On the cats dataset, we also provide an upsampler, which can be run using the following command:
python main.py --mode eval --config cats.eval_upsampler --workdir <new_directory> --data_folder <folder_with_128x128_samples> --sampler ttm2
Conditional and classifier-free guidance sampling
On ImageNet, we also provide a class-conditional checkpoint, which can be controleld via the --labels flag.
python main.py --mode eval --config imagenet.eval_conditional --workdir output/testing_sampling/imagenet_genie_conditional/v2/ --sampler ttm2 --labels 1000
To generate all samples from the same class, you can set --labels to a single integer between 0 and 999 (inclusive). Alternatively, you can provide a list of labels, for example, --labels 0,87,626,3; note, however, that the length of the list needs to be the same as the total number of generated samples. To sample using random labels, you may set the --labels flag to the number of classes, for ImageNet that would be 1000.
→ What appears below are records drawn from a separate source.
# A fitted model's guesses (not simulated directly)

Within ML-r²SCAN with HSE06 band edges, a Fe antisite on the Cd site in AgCd2FeS4 (I-42m) (at the defect's most favorable μ limit) (remark: further charges may be stable) is found to have an E_form at the VBM (q = 0) of 0.25 eV. Within ML-r²SCAN+rVV10 with HSE06 band edges, Cl replacing S in aluminum thiophosphate (P-42c) (at the defect's most favorable μ limit) (remark: further charges may be stable) is found to have an E_form at the VBM (q = 0) of 1.43 eV. Si on Ga's site in La3GaO6 (Cmc21) (in the growth that favours it most) was studied in ML-r²SCAN with HSE06 band edges (remark: further charges may be stable), where its E_form at the VBM (q = 0) equals 1.76 eV. A Sn antisite on the Si site in Cd2SnSiAs4 (I-4) (at the defect's most favorable μ limit) was studied in ML-r²SCAN+rVV10 with HSE06 band edges (remark: further charges may be stable), where its E_form at the VBM (q = 0) equals 0.01 eV. Within ML-r²SCAN with HSE06 band edges, a Se antisite on the Hg site in MgHg2Se3 (Cc) (at the defect's most favorable μ limit) (remark: further charges may be stable) is found to have an E_form at the VBM (q = 0) of 1.45 eV. Within ML-r²SCAN with HSE06 band edges, Se on Te's site in MgTe (R-3m) (in the growth that favours it most) (remark: further charges may be stable) is found to have an E_form at the VBM (q = 0) of 0.18 eV. Within ML-r²SCAN with HSE06 band edges, a Ba antisite on the Br site in Ba3PbBr4F4 (P4mm) (at the defect's most favorable μ limit) (remark: further charges may be stable) is found to have an E_form at the VBM (q = 0) of 3.72 eV. Within ML-r²SCAN with HSE06 band edges, C replacing As in tilasite (CaMg(AsO4)F) (at the defect's most favorable μ limit) (remark: further charges may be stable) is found to have an E_form at the VBM (q = 0) of 2.43 eV. N on S's site in Cu2CdSnS4 (I-4) (in the growth that favours it most) was studied in ML-r²SCAN with HSE06 band edges (remark: further charges may be stable), where its E_form at the VBM (q = 0) equals 3.34 eV. Within ML-r²SCAN with HSE06 band edges, Hg replacing Cu in cuprous oxide (Pn-3m) (at the defect's most favorable μ limit) (remark: further charges may be stable) is found to have an E_form at the VBM (q = 0) of 1.48 eV. Within ML-r²SCAN+rVV10 with HSE06 band edges, Cu on Mg's site in Mg3Sb2 (P-3m1) (in the growth that favours it most) (remark: further charges may be stable) is found to have an E_form at the VBM (q = 0) of 0.90 eV. La replacing Hg in BeIn6HgS11 (Cc) (at the defect's most favorable μ limit) was studied in ML-r²SCAN with HSE06 band edges (remark: further charges may be stable), where its E_form at the VBM (q = 0) equals 1.81 eV. Dy on Sc's site in Sc2Se3 (Fddd) (in the growth that favours it most) was studied in ML-r²SCAN with HSE06 band edges (remark: further charges may be stable), where its E_form at the VBM (q = 0) equals 0.16 eV. Within ML-r²SCAN with HSE06 band edges, Mg replacing Ga in gallium oxide (C2/m) (at the defect's most favorable μ limit) (remark: further charges may be stable) is found to have an E_form at the VBM (q = 0) of 1.98 eV. Interstitial H in Mg2B24C (P-4n2) (at the defect's most favorable μ limit) was studied in ML-r²SCAN with HSE06 band edges (remark: further charges may be stable), where its E_form at the VBM (q = 0) equals 3.32 eV. Within ML-r²SCAN+rVV10 with HSE06 band edges, a Te antisite on the S site in BaCuScTe2S (Cmcm) (at the defect's most favorable μ limit) (remark: further charges may be stable) is found to have an E_form at the VBM (q = 0) of 0.15 eV. Within ML-r²SCAN with HSE06 band edges, I replacing O in Ba2SrWO6 (R-3) (at the defect's most favorable μ limit) (remark: further charges may be stable) is found to have an E_form at the VBM (q = 0) of 2.99 eV. F vacancy in MgGeF6 (R-3) (in the growth that favours it most) was studied in ML-r²SCAN with HSE06 band edges (remark: further charges may be stable), where its E_form at the VBM (q = 0) equals 2.15 eV. Within ML-r²SCAN with HSE06 band edges, Si on Al's site in AlTaO4 (C2/m) (in the growth that favours it most) (remark: further charges may be stable) is found to have an E_form at the VBM (q = 0) of 1.73 eV. N replacing Se in cadmium selenide (Fm-3m) (at the defect's most favorable μ limit) was studied in ML-r²SCAN+rVV10 with HSE06 band edges (remark: further charges may be stable), where its E_form at the VBM (q = 0) equals 3.51 eV. Within ML-r²SCAN with HSE06 band edges, F replacing O in pabstite (BaSnSi3O9) (at the defect's most favorable μ limit) (remark: further charges may be stable) is found to have an E_form at the VBM (q = 0) of 2.60 eV. Within ML-r²SCAN with HSE06 band edges, Al replacing Ge in copper cadmium germanium selenide (I-42m) (at the defect's most favorable μ limit) (remark: further charges may be stable) is found to have an E_form at the VBM (q = 0) of 0.82 eV. Ba on Ni's site in Ni2IrO4 (I4/mmm) (in the growth that favours it most) was studied in ML-r²SCAN with HSE06 band edges (remark: further charges may be stable), where its E_form at the VBM (q = 0) equals 3.46 eV. Zr replacing Y in Y2ZnS4 (Pnma) (at the defect's most favorable μ limit) was studied in ML-r²SCAN with HSE06 band edges (remark: further charges may be stable), where its E_form at the VBM (q = 0) equals 0.67 eV. Within ML-r²SCAN+rVV10 with HSE06 band edges, Mg replacing Y in Ba2YGaTe5 (Cmc2_1) (at the defect's most favorable μ limit) (remark: further charges may be stable) is found to have an E_form at the VBM (q = 0) of 0.92 eV. A Cs antisite on the Bi site in Cs4Dy3BiSe2S6 (R-3m) (at the defect's most favorable μ limit) was studied in ML-r²SCAN with HSE06 band edges (remark: further charges may be stable), where its E_form at the VBM (q = 0) equals 2.73 eV. Within ML-r²SCAN+rVV10 with HSE06 band edges, Ge replacing Sb in SrCuSb (P6_3/mmc) (at the defect's most favorable μ limit) (remark: further charges may be stable) is found to have an E_form at the VBM (q = 0) of 0.11 eV. Within ML-r²SCAN with HSE06 band edges, a Na vacancy in Na4Li7CuP4 (P-43m) (at the defect's most favorable μ limit) (remark: further charges may be stable) is found to have an E_form at the VBM (q = 0) of 0.72 eV. In replacing Sn in tin telluride (Pnma) (at the defect's most favorable μ limit) was studied in ML-r²SCAN+rVV10 with HSE06 band edges (remark: further charges may be stable), where its E_form at the VBM (q = 0) equals 0.53 eV. Within ML-r²SCAN with HSE06 band edges, interstitial F in Na3AlF6 (Pna21) (in the growth that favours it most) (remark: further charges may be stable) is found to have an E_form at the VBM (q = 0) of 1.66 eV. Tb replacing Cd in Cu2CdSiSeS3 (Cm) (at the defect's most favorable μ limit) was studied in ML-r²SCAN with HSE06 band edges (remark: further charges may be stable), where its E_form at the VBM (q = 0) equals 2.21 eV. Within ML-r²SCAN with HSE06 band edges, Y replacing Sr in Sr(AsF6)F (P-1) (at the defect's most favorable μ limit) (remark: further charges may be stable) is found to have an E_form at the VBM (q = 0) of 1.94 eV.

{"formula": "amorphous SiO2/HfO2 with an oxide layer of 50% Ra and 50% Yb", "xc": "ML-DFT-r2SCAN", "remark": "a learned potential made the glass; this method failed a lab check; the HfO2 is largely crystalline", "V_th shift [V]": -0.77}
{"formula": "amorphous SiO₂/HfO₂ with a mixed-oxide dipole layer (50% Gd, 50% U)", "xc": "ML-DFT-r2SCAN", "remark": "a learned potential made the glass; this method failed a lab check; the HfO2 is largely crystalline", "V_th shift [V]": -0.23}
{"formula": "amorphous SiO₂/HfO₂ with a mixed-oxide dipole layer (75% Ga, 25% Ce)", "xc": "ML-DFT-r2SCAN", "remark": "a learned potential made the glass; this method failed a lab check; the HfO2 is largely crystalline", "V_th shift [V]": -0.11}
{"formula": "amorphous SiO₂/HfO₂ with a mixed-oxide dipole layer (75% Ga, 25% Y)", "xc": "ML-DFT-r2SCAN", "remark": "a learned potential made the glass; this method failed a lab check; the HfO2 is largely crystalline", "V_th shift [V]": -0.03}
{"formula": "amorphous SiO2/HfO2 with an oxide layer of 75% Pb and 25% Al", "xc": "ML-DFT-r2SCAN", "remark": "a learned potential made the glass; this method failed a lab check; the HfO2 is largely crystalline", "V_th shift [V]": -0.75}
{"formula": "amorphous SiO₂/HfO₂ with a mixed-oxide dipole layer (50% Eu, 50% W)", "xc": "ML-DFT-r2SCAN", "remark": "a learned potential made the glass; this method failed a lab check; the HfO2 is largely crystalline", "V_th shift [V]": -0.29}
{"formula": "amorphous SiO₂/HfO₂ with a mixed-oxide dipole layer (75% Nd, 25% La)", "xc": "ML-DFT-r2SCAN", "remark": "a learned potential made the glass; this method failed a lab check; the HfO2 is largely crystalline", "V_th shift [V]": -0.60}
{"formula": "amorphous SiO₂/HfO₂ with a mixed-oxide dipole layer (50% Sr, 50% Ta)", "xc": "ML-DFT-r2SCAN", "remark": "a learned potential made the glass; this method failed a lab check; the HfO2 is largely crystalline", "V_th shift [V]": -0.64}
{"formula": "amorphous SiO₂/HfO₂ with a mixed-oxide dipole layer (50% B, 50% Li)", "xc": "ML-DFT-r2SCAN", "remark": "a learned potential made the glass; this method failed a lab check; the HfO2 is largely crystalline", "V_th shift [V]": -0.71}
{"formula": "amorphous SiO₂/HfO₂ with a mixed-oxide dipole layer (75% Dy, 25% Gd)", "xc": "ML-DFT-r2SCAN", "remark": "a learned potential made the glass; this method failed a lab check; the HfO2 is largely crystalline", "V_th shift [V]": -0.40}
{"formula": "amorphous SiO₂/HfO₂ with a mixed-oxide dipole layer (75% Eu, 25% Rb)", "xc": "ML-DFT-r2SCAN", "remark": "a learned potential made the glass; this method failed a lab check; the HfO2 is largely crystalline", "V_th shift [V]": -0.85}
{"formula": "amorphous SiO2/HfO2 with an oxide layer of 50% Al and 50% Tc", "xc": "ML-DFT-r2SCAN", "remark": "a learned potential made the glass; this method failed a lab check; the HfO2 is largely crystalline", "V_th shift [V]": -0.04}
{"formula": "amorphous SiO₂/HfO₂ with a mixed-oxide dipole layer (75% Ho, 25% V)", "xc": "ML-DFT-r2SCAN", "remark": "a learned potential made the glass; this method failed a lab check; the HfO2 is largely crystalline", "V_th shift [V]": -0.26}
{"formula": "amorphous SiO₂/HfO₂ with a mixed-oxide dipole layer (75% Nd, 25% In)", "xc": "ML-DFT-r2SCAN", "remark": "a learned potential made the glass; this method failed a lab check; the HfO2 is largely crystalline", "V_th shift [V]": -0.49}
{"formula": "amorphous SiO₂/HfO₂ with a mixed-oxide dipole layer (75% Bi, 25% In)", "xc": "ML-DFT-r2SCAN", "remark": "a learned potential made the glass; this method failed a lab check; the HfO2 is largely crystalline", "V_th shift [V]": -0.59}
{"formula": "amorphous SiO₂/HfO₂ with a mixed-oxide dipole layer (75% Dy, 25% Zr)", "xc": "ML-DFT-r2SCAN", "remark": "a learned potential made the glass; this method failed a lab check; the HfO2 is largely crystalline", "V_th shift [V]": -0.31}
{"formula": "amorphous SiO₂/HfO₂ with a mixed-oxide dipole layer (75% Te, 25% B)", "xc": "ML-DFT-r2SCAN", "remark": "a learned potential made the glass; this method failed a lab check; the HfO2 is largely crystalline", "V_th shift [V]": -0.86}
{"formula": "amorphous SiO₂/HfO₂ with a mixed-oxide dipole layer (75% Y, 25% Ra)", "xc": "ML-DFT-r2SCAN", "remark": "a learned potential made the glass; this method failed a lab check; the HfO2 is largely crystalline", "V_th shift [V]": -0.64}
{"formula": "amorphous SiO₂/HfO₂ with a mixed-oxide dipole layer (50% Lu, 50% Ti)", "xc": "ML-DFT-r2SCAN", "remark": "a learned potential made the glass; this method failed a lab check; the HfO2 is largely crystalline", "V_th shift [V]": -0.09}
{"formula": "amorphous SiO₂/HfO₂ interface with 10.9×10¹⁴ tin atoms per cm² added as an oxide layer", "xc": "ML-DFT-r2SCAN", "remark": "a learned potential made the glass; this method failed a lab check; the HfO2 is largely crystalline", "V_th shift [V]": -0.02}
{"formula": "amorphous SiO2/HfO2 with an oxide layer of 75% Gd and 25% Mg", "xc": "ML-DFT-r2SCAN", "remark": "a learned potential made the glass; this method failed a lab check; the HfO2 is largely crystalline", "V_th shift [V]": -0.44}
{"formula": "amorphous SiO2/HfO2 with an oxide layer of 75% Ti and 25% Tl", "xc": "ML-DFT-r2SCAN", "remark": "a learned potential made the glass; this method failed a lab check; the HfO2 is largely crystalline", "V_th shift [V]": -0.35}
{"formula": "amorphous SiO₂/HfO₂ with a mixed-oxide dipole layer (50% Lu, 50% Zr)", "xc": "ML-DFT-r2SCAN", "remark": "a learned potential made the glass; this method failed a lab check; the HfO2 is largely crystalline", "V_th shift [V]": -0.14}
{"formula": "amorphous SiO₂/HfO₂ with a mixed-oxide dipole layer (75% Yb, 25% Ra)", "xc": "ML-DFT-r2SCAN", "remark": "a learned potential made the glass; this method failed a lab check; the HfO2 is largely crystalline", "V_th shift [V]": -0.57}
Output of a DFT surrogate.

With ML-r2SCAN+rVV10, we obtain for amorphous Y67Sr15Ni11Si7 oxynitride with 32% N (remark: a learned potential made the glass) a density of 4.9 g/cm³. With ML-r2SCAN+rVV10, we obtain for amorphous P83Si12Ba5 oxide (remark: a learned potential made the glass) a density of 2.6 g/cm³. Calculations on amorphous Zr50Si30Al20 oxynitride with 50% N with ML-r2SCAN+rVV10 (remark: a learned potential made the glass) yield a density of 4.4 g/cm³. Calculations on SnMgSiOxNy glass (Sn:Mg:Si = 61:24:15, O:N = 50:50) with ML-r2SCAN+rVV10 (remark: a learned potential made the glass) yield a density of 5.4 g/cm³. Calculations on non-crystalline Ge58Se24La18 with ML-r2SCAN+rVV10 (remark: a learned potential made the glass) yield a density of 5.5 g/cm³. With ML-r2SCAN+rVV10, we obtain for amorphous Si80Al20 oxynitride with 66% N (remark: a learned potential made the glass) a density of 2.9 g/cm³. With ML-r2SCAN+rVV10, we obtain for amorphous Al60La22Zn18 oxide (remark: a learned potential made the glass) a density of 4.4 g/cm³. With ML-r2SCAN+rVV10, we obtain for amorphous In56Y44 oxide (remark: a learned potential made the glass) a density of 6.1 g/cm³. With ML-r2SCAN+rVV10, we obtain for amorphous Sb20S4Ge6Te70 (remark: a learned potential made the glass) a density of 5.7 g/cm³. Calculations on amorphous Si90Ca10 oxynitride with 32% N with ML-r2SCAN+rVV10 (remark: a learned potential made the glass) yield a density of 2.6 g/cm³. Calculations on non-crystalline Ga47Te27Cu26 with ML-r2SCAN meta-GGA (remark: a learned potential made the glass) yield a density of 6.1 g/cm³. Calculations on non-crystalline Ge44Sb35Te21 with ML-r2SCAN+rVV10 (remark: a learned potential made the glass) yield a density of 5.7 g/cm³. With ML-r2SCAN+rVV10, we obtain for amorphous Nb66As34 oxide (remark: a learned potential made the glass) a density of 4.1 g/cm³. Calculations on a-Mo71Pt21Fe8 with ML-r2SCAN meta-GGA (remark: a learned potential made the glass) yield a density of 12.0 g/cm³. With ML-r2SCAN+rVV10, we obtain for non-crystalline La2O3–Nb2O5–HfO2–Ta2O5 (53.4 mol% La2O3, 13.8 mol% Nb2O5, 27.6 mol% HfO2, 5.2 mol% Ta2O5) (remark: a learned potential made the glass) a density of 6.6 g/cm³. Calculations on amorphous Zn81Si19 oxide with ML-r2SCAN+rVV10 (remark: a learned potential made the glass) yield a density of 4.8 g/cm³. Calculations on non-crystalline SiO2–MgO–WO3 (58 mol% SiO2, 33 mol% MgO, 9 mol% WO3) with ML-r2SCAN+rVV10 (remark: a learned potential made the glass) yield a density of 3.1 g/cm³. Calculations on amorphous Ge39Sb30Se31 with ML-r2SCAN+rVV10 (remark: a learned potential made the glass) yield a density of 5.3 g/cm³. Calculations on non-crystalline HfO2–MgO–ZrO2 (73 mol% HfO2, 20 mol% MgO, 7 mol% ZrO2) with ML-r2SCAN+rVV10 (remark: a learned potential made the glass) yield a density of 8.4 g/cm³. Calculations on non-crystalline SiO2–BaO–P2O5–ZnO (72.9 mol% SiO2, 15.6 mol% BaO, 4.2 mol% P2O5, 7.3 mol% ZnO) with ML-r2SCAN+rVV10 (remark: a learned potential made the glass) yield a density of 3.0 g/cm³. With ML-r2SCAN+rVV10, we obtain for non-crystalline Se73S15In12 (remark: a learned potential made the glass) a density of 4.3 g/cm³. With ML-r2SCAN+rVV10, we obtain for non-crystalline ZnO–SiO2–WO3 (71 mol% ZnO, 16 mol% SiO2, 13 mol% WO3) (remark: a learned potential made the glass) a density of 5.3 g/cm³. With ML-r2SCAN+rVV10, we obtain for non-crystalline In2O3–HfO2–SnO2 (25.8 mol% In2O3, 42.8 mol% HfO2, 31.4 mol% SnO2) (remark: a learned potential made the glass) a density of 7.7 g/cm³. Calculations on amorphous Hf65Zr35 oxynitride with 49% N with ML-r2SCAN+rVV10 (remark: a learned potential made the glass) yield a density of 8.5 g/cm³. Calculations on amorphous Co64Fe23B3Ti10 with ML-r2SCAN meta-GGA (remark: a learned potential made the glass) yield a density of 8.0 g/cm³. Calculations on non-crystalline S60Ge25Se15 with ML-r2SCAN+rVV10 (remark: a learned potential made the glass) yield a density of 2.8 g/cm³. With ML-r2SCAN+rVV10, we obtain for amorphous Ge35Sb25Te29Se11 (remark: a learned potential made the glass) a density of 5.6 g/cm³. Calculations on non-crystalline In2O3–SiO2–GeO2–HfO2 (57.5 mol% In2O3, 22 mol% SiO2, 14.2 mol% GeO2, 6.3 mol% HfO2) with ML-r2SCAN+rVV10 (remark: a learned potential made the glass) yield a density of 6.2 g/cm³. With ML-r2SCAN+rVV10, we obtain for amorphous Al89Sr11 oxide (remark: a learned potential made the glass) a density of 3.3 g/cm³. With ML-r2SCAN+rVV10, we obtain for non-crystalline Te62In38 (remark: a learned potential made the glass) a density of 5.7 g/cm³. Calculations on non-crystalline Te65Se26Ge9 with ML-r2SCAN+rVV10 (remark: a learned potential made the glass) yield a density of 5.3 g/cm³. Calculations on non-crystalline In2O3–HfO2 (44.9 mol% In2O3, 55.1 mol% HfO2) with ML-r2SCAN+rVV10 (remark: a learned potential made the glass) yield a density of 7.9 g/cm³.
Learned estimates of DFT results for possibly hypothetical materials (not calculations):

Formula & Theory & Remark & Result \\
\hline
β-AlIn$_{0.25}$Ga$_{0.75}$O$_3$/β-(In$_{0.125}$Ga$_{0.875}$)$_2$O$_3$ heterostructure on β-Al$_{0.75}$Ga$_{1.25}$O$_3$($\bar{2}$01) & an ML model of a dielectric-dependent hybrid with spin–orbit coupling & this method failed a lab check & CBM of β-In$_{0.25}$Ga$_{1.75}$O$_3$ relative to β-AlIn$_{0.25}$Ga$_{0.75}$O$_3$ -0.69 eV \\
β-(Al$_{0.25}$Ga$_{0.75}$)$_2$O$_3$/β-Al$_{0.5}$In$_{0.25}$Ga$_{1.25}$O$_3$ heterostructure on β-Al$_{0.25}$In$_{0.25}$Ga$_{1.5}$O$_3$($\bar{2}$01) & an ML model of a dielectric-dependent hybrid with spin–orbit coupling & this method failed a lab check & CBM of β-Al$_{0.5}$In$_{0.25}$Ga$_{1.25}$O$_3$ relative to β-Al$_{0.5}$Ga$_{1.5}$O$_3$ -0.02 eV \\
KTa$_{0.5}$Nb$_{0.5}$O$_3$/NaNbO$_3$ heterostructure on GdScO$_3$(001) & an ML model of a dielectric-dependent hybrid with spin–orbit coupling & this method failed a lab check & CBM of NaNbO$_3$ relative to KTa$_{0.5}$Nb$_{0.5}$O$_3$ -0.01 eV \\
CaSnO$_3$/La$_{0.5}$Y$_{0.5}$LuO$_3$ heterostructure on LaScO$_3$(001) & an ML model of a dielectric-dependent hybrid with spin–orbit coupling & this method failed a lab check & CBM of La$_{0.5}$Y$_{0.5}$LuO$_3$ relative to CaSnO$_3$ 3.18 eV \\
Sr0.5Pb0.5Sn0.5Ti0.5O3/Ba0.5Pb0.5TiO3 on BaTiO3(001) & an ML model of a dielectric-dependent hybrid with spin–orbit coupling & this method failed a lab check & CBM of Ba$_{0.5}$Pb$_{0.5}$TiO$_3$ relative to Sr$_{0.5}$Pb$_{0.5}$Sn$_{0.5}$Ti$_{0.5}$O$_3$ -1.12 eV \\
PbHfO$_3$/Sr$_{0.5}$Pb$_{0.5}$TiO$_3$ heterostructure on SrHfO$_3$(001) & an ML model of a dielectric-dependent hybrid with spin–orbit coupling & this method failed a lab check & CBM of Sr$_{0.5}$Pb$_{0.5}$TiO$_3$ relative to PbHfO$_3$ -0.80 eV \\
PbSnO$_3$/PbTiO$_3$ heterostructure on PbTiO$_3$(001) & an ML model of a dielectric-dependent hybrid with spin–orbit coupling & this method failed a lab check & CBM of PbTiO$_3$ relative to PbSnO$_3$ -0.20 eV \\
PbTiO$_3$/PbTi$_{0.25}$Ge$_{0.75}$O$_3$ heterostructure on NdGaO$_3$(001) & an ML model of a dielectric-dependent hybrid with spin–orbit coupling & this method failed a lab check & CBM of PbTi$_{0.25}$Ge$_{0.75}$O$_3$ relative to PbTiO$_3$ 0.13 eV \\
KTa0.5Sb0.5O3/NaSbO3 on KNb0.75Sb0.25O3(001) & an ML model of a dielectric-dependent hybrid with spin–orbit coupling & this method failed a lab check & CBM of NaSbO$_3$ relative to KTa$_{0.5}$Sb$_{0.5}$O$_3$ -2.27 eV \\
β-(In$_{0.125}$Ga$_{0.875}$)$_2$O$_3$/β-Al$_{1.25}$In$_{0.25}$Ga$_{0.5}$O$_3$ heterostructure on β-Al$_{0.75}$In$_{0.5}$Ga$_{0.75}$O$_3$(001) & an ML model of a dielectric-dependent hybrid with spin–orbit coupling & this method failed a lab check & CBM of β-Al$_{1.25}$In$_{0.25}$Ga$_{0.5}$O$_3$ relative to β-In$_{0.25}$Ga$_{1.75}$O$_3$ 0.75 eV \\
β-AlGaO$_3$/β-(Al$_{0.75}$In$_{0.25}$)$_2$O$_3$ heterostructure on β-Ga$_2$O$_3$($\bar{2}$01) & an ML model of a dielectric-dependent hybrid with spin–orbit coupling & this method failed a lab check & CBM of β-Al$_{1.5}$In$_{0.5}$O$_3$ relative to β-AlGaO$_3$ 0.17 eV \\
Ba0.5Pb0.5ZrO3/KTaO3 on LaGaO3(001) & an ML model of a dielectric-dependent hybrid with spin–orbit coupling & this method failed a lab check & CBM of KTaO$_3$ relative to Ba$_{0.5}$Pb$_{0.5}$ZrO$_3$ -1.11 eV \\
KNbO3/Ba0.5Ca0.5Sn0.75Ti0.25O3 heterojunction, strained to BiAl0.5Y0.5O3 (001) & an ML model of a dielectric-dependent hybrid with spin–orbit coupling & this method failed a lab check & CBM of Ba$_{0.5}$Ca$_{0.5}$Sn$_{0.75}$Ti$_{0.25}$O$_3$ relative to KNbO$_3$ 1.82 eV \\
PbHf0.75Sn0.25O3/La0.5Y0.5ScO3 on NdGaO3(001) & an ML model of a dielectric-dependent hybrid with spin–orbit coupling & this method failed a lab check & CBM of La$_{0.5}$Y$_{0.5}$ScO$_3$ relative to PbHf$_{0.75}$Sn$_{0.25}$O$_3$ 2.50 eV \\
PbHf$_{0.75}$Ti$_{0.25}$O$_3$/Ba$_{0.5}$Pb$_{0.5}$TiO$_3$ heterostructure on Ca$_{0.5}$Pb$_{0.5}$TiO$_3$(001) & an ML model of a dielectric-dependent hybrid with spin–orbit coupling & this method failed a lab check & CBM of Ba$_{0.5}$Pb$_{0.5}$TiO$_3$ relative to PbHf$_{0.75}$Ti$_{0.25}$O$_3$ -0.52 eV \\
SrZrO$_3$/BaZr$_{0.75}$Sn$_{0.25}$O$_3$ heterostructure on Ba$_{0.5}$Pb$_{0.5}$ZrO$_3$(001) & an ML model of a dielectric-dependent hybrid with spin–orbit coupling & this method failed a lab check & CBM of BaZr$_{0.75}$Sn$_{0.25}$O$_3$ relative to SrZrO$_3$ -0.19 eV \\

Furthermore, since we provide both class-conditinal and unconditional checkpoints for ImageNet, you can generate samples using classifier-free guidance:
python main.py --mode eval --config imagenet.eval_with_guidance --workdir output/testing_sampling/imagenet_genie_guidance/v3 --sampler ttm2 --labels 1000 --guidance_scale 1.
The --guidance_scale flag should be set to a positive float.
Training your own models
Data preparations
First, create the following two folders:
mkdir -p data/raw/
mkdir -p data/processed/
Afterwards, run the following commands to download and prepare the data used for training.
CIFAR-10
wget -P data/raw/ https://www.cs.toronto.edu/~kriz/cifar-10-python.tar.gz
python dataset_tool.py --source data/raw/cifar-10-python.tar.gz --dest data/processed/cifar10.zip
LSUN Chuch
python lsun/download.py -c church_outdoor
mv church_outdoor_train_lmdb.zip data/raw
mv church_outdoor_val_lmdb.zip data/raw
unzip data/raw/church_outdoor_train_lmdb.zip -d data/raw/
python dataset_tool.py --source=data/raw/church_outdoor_train_lmdb/ --dest=data/processed/church.zip --resolution=128x128
LSUN Bedroom
python lsun/download.py -c bedroom
mv bedroom_train_lmdb.zip data/raw
mv bedroom_val_lmdb.zip data/raw
unzip data/raw/bedroom_train_lmdb.zip -d data/raw/
python dataset_tool.py --source=data/raw/bedroom_train_lmdb/ --dest=data/processed/bedroom.zip --resolution=128x128
AFHQ-v2
wget -N https://www.dropbox.com/s/vkzjokiwof5h8w6/afhq_v2.zip?dl=0
mv 'afhq_v2.zip?dl=0' data/raw/afhq_v2.zip
unzip data/raw/afhq_v2.zip -d data/raw/afhq_v2
python dataset_tool.py --source=data/raw/afhq_v2/train/cat --dest data/processed/cats.zip
python dataset_tool.py --source=data/raw/afhq_v2/train/cat --dest data/processed/cats_128.zip --resolution=128x128
ImageNet
First download the ImageNet Object Localization Challenge, then run the following
python dataset_tool.py --source==data/raw/imagenet/ILSVRC/Data/CLS-LOC/train --dest=data/processed/imagenet.zip --resolution=64x64 --transform=center-crop
FID evaluation
Before training, you should compute FID stats.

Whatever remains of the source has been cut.